Archive for October, 2007

Daylight Saving Time May Confuse Windows XP

Sunday, October 28th, 2007

No! I’ve been working on a paper that I have due tomorrow and I glanced at the clock on my Windows XP installation and I noticed it said 5:07 PM. I thought to myself “awesome, I have more time than I thought I did” but then I looked over at my Macbook and OS X was saying it was 6:07 PM. My cellphone says it’s 6:07 PM. What gives? Well apparently Daylight Savings Time has been extended to November 4th, 2007 till 2 AM rather than October 28th, 2007, at 2 AM. While I just noticed this discrepancy, it would have been terrible if I didn’t notice it till tomorrow as it would make me late for a few events. I don’t know if this is just an error with my particular installation, but take note. Manually forcing Windows to synchronize with Time.Windows.com also doesn’t fix the issue, sounds like a Microsoft issue. Back to writing my paper and pretending it’s 5 PM instead of 6 PM.

Leopard Day

Friday, October 26th, 2007

Well today is Leopard day and I know where all the Mac fanbois will be.
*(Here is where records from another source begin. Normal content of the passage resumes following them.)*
Compound  Space group  Method  Refractive index at long wavelengths  Electronic permittivity  Refractive index at 589 nm  Birefringence at long wavelengths  Birefringence at 589 nm  Abbe number
Gd2NF3  C2/m, monoclinic  r²SCAN shifted to the HSE06 gap  1.91  3.63  1.94  0.068  0.077  34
Calculated properties

| Formula | Symmetry | Case | Theory | Remark | CBM effective mass [m_0] | measured |
|---|---|---|---|---|---|---|
| GaSe | C2/m | sheet, 3 layers | r2SCAN | - | 0.36 | - |
| gamma-InSe | - | - | PBE+D3(BJ) | - | 0.06 | electron mass = 0.141 m_e (γ, in the basal plane, cyclotron resonance) |
| Ge₂Hf₃O₁₆Si₂Sn | P1 | - | PBEsol | - | 1.23 | - |
| indium aluminum nitride (InAl₂N₃) | Cm | - | PBE | - | 0.21 | - |
| alpha-GeS | - | isolated sheet, 2 layers | rev-vdW-DF2 | - | 1.28 | - |
| S₂Se₄Sn₃ | R3 | - | LDA | - | 0.27 | - |
| AlLaO₆ScY | I4̄ | - | PBEsol | - | 0.80 | - |
| cadmium tin sulfide (CdSnS₃) | R3̄ | - | PBE | - | 0.07 | - |
| Mo4S6TeSe | - | sheet | WC | - | 0.49 | - |
| Pb6Te2SSe3 | Cm | - | r2SCAN | doubtful | 0.21 | - |
| AlInO₈Sc₂Zn₂ | Cm | - | PBEsol | - | 0.28 | - |
| GeO₇SiY₂ | Cm | - | LDA | - | 0.47 | - |
| Bi₅Pb₃SbTe₁₂ | - | isolated sheet | PBEsol | - | 0.09 | - |
| strontium aluminum niobium oxide (Sr₂AlNbO₆) | P4/mmm | - | PBEsol | doubtful | 0.40 | - |
| Ge₂Li₄SSe₅ | P1 | - | PBEsol | - | 0.36 | - |
| In5P2As3 | Imm2 | - | LAK | - | 0.07 | - |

Computed values

compound & symmetry & system & functional & result \\
\hline
Ir₃Si & I4/mcm, tetragonal & (101) slab, film 10.9 angstroms in thickness & vdW-DF2 & near-Fermi-level density of states (DOS, window half-width ≈ 0.2 eV) 0.790 states/eV per atom \\
BiAgFr₂Cl₆ & Fm3̄m, cubic & Zn substituting for Bi (ZnBi), 1 of 4 replaced & DFT-HSE06 & calculated widest band gap in the vicinity of the Fermi level 2.671 eV; calculated highest occupied to lowest unoccupied eigenvalue gap 0.000 eV \\
Ni₆Ti₅Mg & C2/m, monoclinic & neutral Mg on the Ti site (MgTi) (site 3 of 3), 24-atom supercell & WC & near-Fermi-level density of states (DOS, window half-width ≈ 0.4 eV) 0.889 states/eV per atom \\
Co₂Fe₅Mn & Cmm2, orthorhombic & - & MEAM (force field) & average volume per atom 11.6 A^3/atom \\
MoZrN₂ & P6̄m2, hexagonal & neutral interstitial Mo (Moᵢ), 32 atoms per supercell, pure elements as reference & DFT-PBEsol & E_f 4.04 eV \\
ordered Cd₀.₈Hg₀.₂S₀.₆Se₀.₄ & R3m, rhombohedral & (010) slab, film 8.4 angstroms in thickness & DFT-HSE06 & ionization potential (IP) 6.39 eV \\
TaWSi4 & C2/m & Sb substituting for Si (next to 5 Si, 4 Ta and 1 W), 1 in 24 & DFT-HSE06 & substitutional energy 1.61 eV \\
ordered Hf₀.₅Zr₀.₅TiGe & Fmm2, orthorhombic & - & DFT-r2SCAN & calculated energy gap 0.00 eV \\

First-principles data

HSE06 band edges on the r2SCAN+rVV10 line-up predicts that a wurtzite-structured AlN(0001) thin film with zirconium (0001) top and bottom electrodes shorted together (8 cation planes thick, hcp Zr strained to fit the film, single domain) (remark: this method missed its lab check; an electrode reconstructed; an interface reacted) has a conduction-band offset from the electrode Fermi level (P away from the interface) of 2.30 eV, an electron Schottky barrier height with polarization pointing toward the interface of 2.83 eV, a hole injection barrier at the electrode from which the polarization points away of 3.38 eV and a hole injection barrier at the electrode to which the polarization points of 2.86 eV.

DFT results

Q: What does DFT (PBEsol) give for TiWSi2 in Pmm2, orthorhombic ((001) in-plane biaxial strain of -1%)?
A: The average DOS within approximately ±0.2 eV of the Fermi level is 0.418 states/eV per atom, the average Fermi velocity is 5.787 10⁵ m/s, the E(ε) − E(0) is 3.424 meV atom⁻¹ and the direction-averaged in-plane stress σip (positive for tension) is -3.333 GPa.

Q: What does DFT (PBE) give for PdFeHfSi2 in I-4m2, tetragonal?
A: The average DOS within approximately ±0.2 eV of the Fermi level is 0.525 states/eV per atom.

Q: What does WC give for Zr2InC MAX phase in P63/mmc?
A: The average DOS within approximately ±0.2 eV of the Fermi level is 0.282 states/eV per atom.

Task: estimate the r²SCAN+rVV10 result for α-SnO in P4/nmm, tetragonal ((001) in-plane biaxial strain of -2.4%).
Answer: average DOS within approximately ±0.2 eV of the Fermi level 0.056 states/eV per atom

Q: What does revTPSS give for SnCdSb2 in R3m, rhombohedral ((0001) in-plane biaxial strain of -4.5%)?
A: The average DOS within approximately ±0.2 eV of the Fermi level is 0.238 states/eV per atom and the average Fermi velocity is 5.690 10⁵ m/s.

Task: estimate the r2SCAN meta-GGA result for SnTa3 in P63/mmc, hexagonal.
Answer: average DOS within approximately ±0.2 eV of the Fermi level 0.973 states/eV per atom

Q: What does DFT-LDA give for Pd2CoTi3Ge3 in Amm2, orthorhombic (uniaxial strain ε = +1% along [100])?
A: The average DOS within approximately ±0.2 eV of the Fermi level is 0.799 states/eV per atom.

Task: estimate the DFT (PBE) result for ScLi6K in R-3m, rhombohedral.
Answer: average DOS within approximately ±0.2 eV of the Fermi level 0.939 states/eV per atom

r2SCAN meta-GGA predicts that trigonal TiW3Si2 (space group #153) has a mean atomic volume of 15 Å³/atom.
DFT results

interstitial O in a-InGaZnO₄ cooled at a rate of 3 K ps⁻¹ (at a site where it rests at charge 0 as a peroxide ion, with O bonded to Ga at 2.04 Å, Zn at 2.13 Å, In at 2.27 Å, and O bonded to In at 2.16 Å, In at 2.20 Å) was studied in HISS (remark: a learned potential made the glass; not checked against measurements, and a related check on crystals missed; one site in one model; includes a lasting rearrangement of the glass), where its transition level below conduction band (0/-2) equals 1.14 eV and its transition level above valence band (0/-2) equals 2.26 eV.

Calculations on Mo on Si's site in diamond cubic Si (space group Fd-3m) (charge -1, spin 1/2, about D2d symmetry, nucleus: Si with 4 Si at 2.35 to 2.36 Å, 7.71 Å from the atom with the most spin, mean of 4 alike) with DD-PBE0 on HSE06 geometries yield a net spin on the atom (in its Voronoi cell) of 0.002 electrons.

With DD-PBE0 on HSE06 geometries, we obtain for the point defect S_O in monoclinic hafnium oxide (charge +3, spin 1/2, on the O site with 3 Hf at a mean 2.08 Å, about C1 symmetry, nucleus: Hf with 7 O at 2.09 to 2.25 Å and 1 S at 2.61 Å, 2.61 Å from the atom with the most spin) (remark: this charge is never the stable one) a net spin on the atom (in its Voronoi cell) of 0.003 electrons.

Calculations on the F_C–v_Si center in 4H-silicon carbide (space group P6₃mc, No. 186) (4H polytype, charge -2, spin 1/2, on the hexagonal site of Si and the quasi-cubic site of C, about C1 symmetry, nucleus: F with 1 Si at 1.63 Å, part of the defect, 2.75 Å from the atom with the most spin) with r2SCAN on HSE06 geometries yield a net spin on the atom (in its Voronoi cell) of 0.012 electrons.

With DD-PBE0 on HSE06 geometries, we obtain for interstitial Pt in α-quartz SiO2 (space group P3221) (charge +1, spin 1/2, about C2 symmetry, nucleus: Si with 4 O at 1.60 to 1.64 Å, 3.28 Å from the atom with the most spin, mean of 2 alike) a net spin on the atom (in its Voronoi cell) of -0.001 electrons.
1. rhombohedral GaAlP2 in R3m: PET-OMAD-S (machine-learned potential) Hill shear modulus 39.46 GPa, isotropic Young's modulus in the Voigt–Reuss–Hill (VRH) scheme 100.6 GPa, elastic stiffness constant C11 132.9 GPa, elastic stiffness constant C12 49.10 GPa, elastic stiffness constant C13 36.20 GPa, elastic stiffness constant C33 161.2 GPa
2. Ni3Si5As in P3m1: DFT-LDA (remark: doubtful: it includes the strain energy of another functional's geometry) heat of formation -0.37 eV atom⁻¹
3. CuPt-ordered Ga2PAs in R3m, uniaxial strain ε = -1.5% along [0001]: GFN1-xTB (tight binding) wavenumber of the lowest-lying optical phonon at the Brillouin zone centre (negative if imaginary) 57.00 1/cm
4. monoclinic Ta3VO10 in Pm, +2% [100] uniaxial strain, lateral dimensions fixed: GLLB-SC calculated minimum vertical band gap 2.981 eV
5. trigonal W4S3Se5 in P3m1, P3m1 ordered phase, 25% dissimilar pairs: RPBE (remark: doubtful: it includes the strain energy of another functional's geometry) heat of formation -0.51 eV atom⁻¹
6. FeCrSiGe in P21, +0.5% biaxial strain in the (100) plane: DFT (PBEsol) maximum first-shell bond length around silicon 2.591 angstrom, out-of-plane strain ε⊥ for the (100) orientation -0.328 %
7. tetragonal In3P2Sb in I-4m2: MACE-MPA-0 (machine-learned potential) bulk modulus 56 GPa
8. cubic perovskite LiNbO3: DFT (PBEsol) heat of formation -2.52 eV atom⁻¹ [experiment: LiNbO3 (rhombohedral, R3c): formation enthalpy -1342 kJ/mol (powder, 298 K, oxide melt solution calorimetry with thermochemical cycle)]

r2SCAN gives a 2D sheet of Sb6S4Se2Te3 a calculated largest gap near E_F of 0.810 eV and a calculated energy separation between the highest filled and lowest empty states of 0.810 eV. HSE06 predicts that the point defect Te_Se^{0} (site 4 of 5) in Zn6Se5Te [Cm, #8] (36-atom supercell) has a calculated largest gap near E_F of 2.119 eV and a calculated energy separation between the highest filled and lowest empty states of 2.119 eV. PBEsol predicts that the point defect Al_Te in Rb2TeCl2Br4 [I4/m, #87] (substituted fraction x = 1/4) has a calculated largest gap near E_F of 2.096 eV and a calculated energy separation between the highest filled and lowest empty states of 0.000 eV. HSEsol gives TlHSnF6 [P1, #1] a calculated largest gap near E_F of 5.576 eV and a calculated energy separation between the highest filled and lowest empty states of 5.576 eV. HSE06 predicts that a neutral Cd vacancy in SrPbCdO2Cl2 [Cm] (28-atom cell) has a calculated largest gap near E_F of 2.719 eV, a calculated energy separation between the highest filled and lowest empty states of 0.959 eV, a total spin magnetic moment of the cell of 2 μ_B and a maximum site-projected spin moment of 0.583 μ_B. PBEsol gives LuInO3 [Pnma] a calculated largest gap near E_F of 2.549 eV and a calculated energy separation between the highest filled and lowest empty states of 2.549 eV. r2SCAN+rVV10 gives a neutral Cs vacancy in CsH6AsC2Se2 [C2/c] (48-atom cell) a calculated largest gap near E_F of 2.751 eV and a calculated energy separation between the highest filled and lowest empty states of 0.000 eV. PBE0 gives the point defect H_i^{0} in Sc6IrO12 [R-3, #148] (38-atom supercell) a calculated largest gap near E_F of 2.296 eV, a calculated energy separation between the highest filled and lowest empty states of 2.058 eV, a total spin magnetic moment of the cell of 5 μ_B and a maximum site-projected spin moment of 1.420 μ_B. r2SCAN predicts that the point defect Vac_O^{0} (site 2 of 4) in ZnV2O4 [R3m, #160] (28-atom supercell) has a calculated largest gap near E_F of 0.352 eV and a calculated energy separation between the highest filled and lowest empty states of 0.000 eV. r2SCAN gives the point defect Ge_Ga (site 2 of 6) in a sheet of Ga6Te5Se (substituted fraction x = 1/18) a calculated largest gap near E_F of 0.861 eV and a calculated energy separation between the highest filled and lowest empty states of 0.000 eV. HSE06 gives Sb substituting for P (site 8 of 8) in InGa7P8 [R3m] (1 in 24) a calculated largest gap near E_F of 1.937 eV and a calculated energy separation between the highest filled and lowest empty states of 1.937 eV. HSE06 predicts that CuAlSeTe [I212121] has a calculated largest gap near E_F of 1.835 eV and a calculated energy separation between the highest filled and lowest empty states of 1.835 eV.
Simulation summary

Task: estimate the DFT (PBEsol) result for LuIn₂ in Cmmm.
Answer: phonon-limited resistivity along the most conductive direction at 300 K 13.18 μΩ-cm, resistivity anisotropy ρ_max/ρ_min 1.76, phonon-limited electrical resistivity at 77 K from the Ziman formula 3.77 μΩ-cm, phonon-limited TCR at 300 K 0.34 % per K, τ_Drude(300 K) 12.2 fs and PBEsol plasma energy 4.67 eV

Computed values

[SevenNet-0 (machine-learned potential)] K2AlF6 (P-3m1, no. 164), 5 GPa: average volume per atom = 13.1 Å³ per atom
[MS1] Pd2CuIn (P4/mmm, no. 123): average volume per atom = 15.0 Å³ per atom
[OFR2] Ti2Nb2Si3 (R-3m): average volume per atom = 16.8 Å³ per atom
[HSE06+D3] C18H16O4S2 (P21/c), at 4 GPa: average volume per atom = 8.4 Å³ per atom; vs experiment: C18H16O4S2 (P21/c) at ambient pressure: volume 10.39 Å³/atom (293 K, diffraction)
[r²SCAN] Pr2Zr2O5S2 (I4/mmm), at 5 GPa: average volume per atom = 17.0 Å³ per atom
[optPBE-vdW] α-PbO2, +0.8% [001] uniaxial strain: average volume per atom = 14.5 Å³ per atom; vs experiment: unstrained PbO2 (Pbcn): volume 13.49 Å³/atom (diffraction)
[optPBE-vdW] NiAg4 (Immm, no. 71): average volume per atom = 16.6 Å³ per atom
[LAK] delta-AuSn: average volume per atom = 25.2 Å³ per atom; vs experiment: volume 22.35 Å³/atom (diffraction)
Calculated properties

Crystal, Symmetry, System, Method, Mean atomic volume [Å³/atom]
Ge2SiN4, Cc, +3% biaxial strain in the (100) plane, DFT (PBEsol), 11.1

- InGaZnO₄ in a low-density amorphous state at 4.75 g/cm³, Ga atom (bonded to 4 O; 2.78 Å from the defect) at interstitial H (charge -1; as H on metal; nearest metals In at 1.8 Å, Ga at 2.8 Å, In at 3.1 Å, In at 3.1 Å and Zn at 3.2 Å): r2SCAN (remark: such values missed their lab check; a learned potential made the glass; usually not the lowest form at this charge) C_Q (e²qQ/h) of ⁷¹Ga 6.1 MHz, quadrupole asymmetry parameter η 0.52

HISS+SOC predicts that a sheet of W$_{2}$Mo$_{3}$S$_{10}$ (space group Cm) (1 ML) has an EA of 4.2 eV.
HISS gives LaAl$_{3}$O$_{6}$ (001) (space group C2/c) (film 8.2 angstroms in thickness) an EA of 2.0 eV.
DFT-PBEsol predicts that KScTi$_{2}$O$_{6}$ (001) (space group C2/c) (film 5.9 angstroms in thickness) has an EA of 2.3 eV.
DFT-PBEsol gives the (001) face of GeO$_{2}$ (germanium dioxide) (space group C2/m) (film 10.6 angstroms in thickness) an EA of 5.8 eV.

Calculated properties

InAg4Mg3 (space group R-3m, rhombohedral), Au(Ag) center (14-fold site), substituted fraction x = 1/16; DFT (r2SCAN); electronic density of states near the Fermi level (within about 0.4 eV): 0.251 states/eV per atom
NaCl-type ZrAs; DFT-PBE; electronic density of states near the Fermi level (within about 0.4 eV): 0.525 states/eV per atom
WTaSi4 (space group Cmmm, orthorhombic); DFT-PBE; electronic density of states near the Fermi level (within about 0.4 eV): 0.247 states/eV per atom
Ta3TiGe2Si6 (space group C2); DFT-PBEsol (remark: doubtful: the average over energy may be far from the value at the Fermi level itself, and can even change the other way); electronic density of states near the Fermi level (within about 0.4 eV): 0.342 states/eV per atom
WTaN2 (space group Pmm2, orthorhombic), Hf(W) center, +1% biaxial strain in the (010) plane ({11-20} of the parent hexagonal lattice), 25% Hf doping; DFT-PBEsol; electronic density of states near the Fermi level (within about 0.4 eV): 0.268 states/eV per atom
Bi3Se4 (space group R-3m, rhombohedral), S(Se) center (6-fold site), 6.25% S-doped; DFT (LDA) (remark: doubtful); electronic density of states near the Fermi level (within about 0.4 eV): 0.344 states/eV per atom
ZnRuFeGe (space group I4/mmm, tetragonal); DFT-PBE; electronic density of states near the Fermi level (within about 0.4 eV): 0.875 states/eV per atom; spin polarization near the Fermi level: -57.96 %; maximum local spin moment: 1.635 μ_B
WV6N7 (space group R-3), neutral N interstitial, 28-atom cell; r²SCAN+SOC; electronic density of states near the Fermi level (within about 0.4 eV): 0.478 states/eV per atom
Ti3HfC2N2 (space group Pmm2, orthorhombic), neutral V(Hf) center, supercell of 32 atoms; SCAN; electronic density of states near the Fermi level (within about 0.4 eV): 0.198 states/eV per atom
monoclinic Nb6C5 (space group C2/m, monoclinic); DFT-PBEsol; electronic density of states near the Fermi level (within about 0.4 eV): 0.349 states/eV per atom
L12 PtFe3 (space group Pm-3m, cubic), Co(Fe) center, 4.17% Co-doped; DFT-PBE; electronic density of states near the Fermi level (within about 0.4 eV): 1.079 states/eV per atom; spin polarization near the Fermi level: -49.58 %; net spin magnetic moment per cell: 66.54 μ_B; maximum local spin moment: 2.734 μ_B
Ta2NbWAl12 (space group Pmmm); DFT-PBE; electronic density of states near the Fermi level (within about 0.4 eV): 0.240 states/eV per atom
SnAu8K2Ge3 (space group Fmm2, orthorhombic); WC; electronic density of states near the Fermi level (within about 0.4 eV): 0.322 states/eV per atom
AlHgCdPd (space group Pm, monoclinic); DFT (r2SCAN); electronic density of states near the Fermi level (within about 0.4 eV): 0.309 states/eV per atom
filled skutterudite Ru4LaP12, Ir(Ru) center, substituted fraction x = 1/8; BLYP; electronic density of states near the Fermi level (within about 0.4 eV): 0.195 states/eV per atom
W3NbS8 (space group Pmm2, orthorhombic); DFT (LDA); electronic density of states near the Fermi level (within about 0.4 eV): 0.232 states/eV per atom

Calculated properties

| Compound | Symmetry | Method | Result |
|---|---|---|---|
| RhZnAl4 | I41/amd, No. 141 | r2SCAN meta-GGA | maximum ρλ over the transport axes 10.9 ×10⁻¹⁶ Ω m² |
| HfMnGe | I4/mmm, No. 139 | r2SCAN meta-GGA | maximum ρλ over the transport axes 30.1 ×10⁻¹⁶ Ω m² |
| La2Ga2Si | C2/m, No. 12 | r2SCAN meta-GGA | maximum ρλ over the transport axes 29.4 ×10⁻¹⁶ Ω m² |
| Sr2Ir4GeAs3 | P-4m2, No. 115 | r2SCAN meta-GGA | maximum ρλ over the transport axes 75.1 ×10⁻¹⁶ Ω m² |
| La3P2Se | P-3m1, No. 164 | r2SCAN+rVV10 | maximum ρλ over the transport axes 52.3 ×10⁻¹⁶ Ω m² |
| DyNiO3 | Pnma | r2SCAN+U | maximum ρλ over the transport axes 54.0 ×10⁻¹⁶ Ω m²; charge-current spin polarization P_j 100 % |
| UPdAs2 | P4/nmm | r2SCAN meta-GGA | maximum ρλ over the transport axes 123 ×10⁻¹⁶ Ω m²; charge-current spin polarization P_j -64 % |
| LaIr2Si4 | Pnma, No. 62 | r2SCAN meta-GGA | maximum ρλ over the transport axes 93.4 ×10⁻¹⁶ Ω m² |
| Mg4Pd4Pt5 | I4/m, No. 87 | r2SCAN meta-GGA | maximum ρλ over the transport axes 15.9 ×10⁻¹⁶ Ω m² |
| BaRhAg2In4 | R-3m, No. 166 | r2SCAN meta-GGA | maximum ρλ over the transport axes 120 ×10⁻¹⁶ Ω m² |
| Pd4SiP | Pnma, No. 62 | r2SCAN meta-GGA | maximum ρλ over the transport axes 25.5 ×10⁻¹⁶ Ω m² |
| Sr2Ir3ZnGa4 | P-4m2 | r2SCAN meta-GGA | maximum ρλ over the transport axes 27.3 ×10⁻¹⁶ Ω m² |
| LaMg2Co | Cmcm | r2SCAN meta-GGA | maximum ρλ over the transport axes 51.6 ×10⁻¹⁶ Ω m² |
| TaNbRuPt | Pmmm, No. 47 | r2SCAN meta-GGA | maximum ρλ over the transport axes 6.82 ×10⁻¹⁶ Ω m² |
| NdCo2In | Pmma | r2SCAN meta-GGA | maximum ρλ over the transport axes 30.6 ×10⁻¹⁶ Ω m²; charge-current spin polarization P_j 44 % |
| Pt5Al3 | Pbam | r2SCAN meta-GGA | maximum ρλ over the transport axes 26.3 ×10⁻¹⁶ Ω m² |
| Y3HfP4 | Cmmm | r2SCAN meta-GGA | maximum ρλ over the transport axes 24.5 ×10⁻¹⁶ Ω m² |
| CaPdAg | Imma, No. 74 | r2SCAN meta-GGA | maximum ρλ over the transport axes 18.5 ×10⁻¹⁶ Ω m² |
| Zr3Zn3Ga | Imm2 | r2SCAN meta-GGA | maximum ρλ over the transport axes 51.6 ×10⁻¹⁶ Ω m² |
| Ca2LaNi | Cmcm | r2SCAN meta-GGA | maximum ρλ over the transport axes 32.8 ×10⁻¹⁶ Ω m²; charge-current spin polarization P_j -13 % |
| MgPt4ZnGa2 | R-3m | r2SCAN meta-GGA | maximum ρλ over the transport axes 11.5 ×10⁻¹⁶ Ω m² |
| LaGa4 | Imma, No. 74 | r2SCAN meta-GGA | maximum ρλ over the transport axes 18.5 ×10⁻¹⁶ Ω m² |
| CaAuIn | Pnma | r2SCAN meta-GGA | maximum ρλ over the transport axes 31.8 ×10⁻¹⁶ Ω m² |
| MnNi12Zn3 | P4/mmm, No. 123 | r2SCAN meta-GGA | maximum ρλ over the transport axes 13.0 ×10⁻¹⁶ Ω m²; charge-current spin polarization P_j 31 % |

DFT results

splitting of surface-bound NO into adsorbed nitrogen and oxygen atoms on Si-terminated NiSi2(111) / rev-vdW-DF2 / r(N···O) of the scissile bond in the transition structure 1.80 Å / magnitude of the imaginary frequency at the transition state in the rigid-slab approximation 569 1/cm / q_Bader(ads) at the TS -2.30 e / zero-point energy correction to the forward activation energy -0.06 eV
NO* dissociation to N* and O* on the Cu(111) surface / rev-vdW-DF2 / r(N···O) of the scissile bond in the transition structure 1.84 Å / magnitude of the imaginary frequency at the transition state in the rigid-slab approximation 428 1/cm / q_Bader(ads) at the TS -1.34 e / zero-point energy correction to the forward activation energy -0.05 eV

Simulation summary

When As$_2$Ti$_3$Zr (I4mm) is calculated with r2SCAN, the shear modulus is 71 GPa and the Young's modulus is 184 GPa.
When Ba$_4$Pd(100) (P2/m) is calculated with r2SCAN, the adsorption energy of H by r2SCAN is -0.70 eV, the adsorption energy of O by r2SCAN is -2.60 eV and the adsorption energy of H less that of O by r2SCAN is 1.89 eV.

Simulation summary

formula, symmetry, system, functional, volume [Å³/atom]
NbSi₃C₄, P3m1, -, MACE-MPA-0 (machine-learned potential), 11.6
Nb₂Mo₂CN₃, P2/m, uniaxially strained by +1% along [010], SevenNet-0 (machine-learned potential), 10.8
DFT results

Formula, Theory, Remark, Segregation energy from the same defect in bulk NiAl (negative if bound) [eV]
migration of the nickel vacancy along the Σ3 (111)/[1-10] symmetrical tilt boundary in NiAl with the CsCl structure, r2SCAN meta-GGA, not checked against measurements, -0.20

If you have always lusted for one of your friends/roommates/acquaintances/enemies/strangers monitors, Macbooks, or any other physical object then today around 6pm would be the perfect time to steal it and blame it on the gremlins. While I myself won’t have the chance to utilize this grace period I highly suggest you all go for it and let me know how it goes. Otherwise you could always join the crowds at the Apple stores and buy your copy of OS X Leopard and then let everyone else know you are gone for a few hours. Happy Leopard/Fri Day everyone, here’s a big cat to celebrate with.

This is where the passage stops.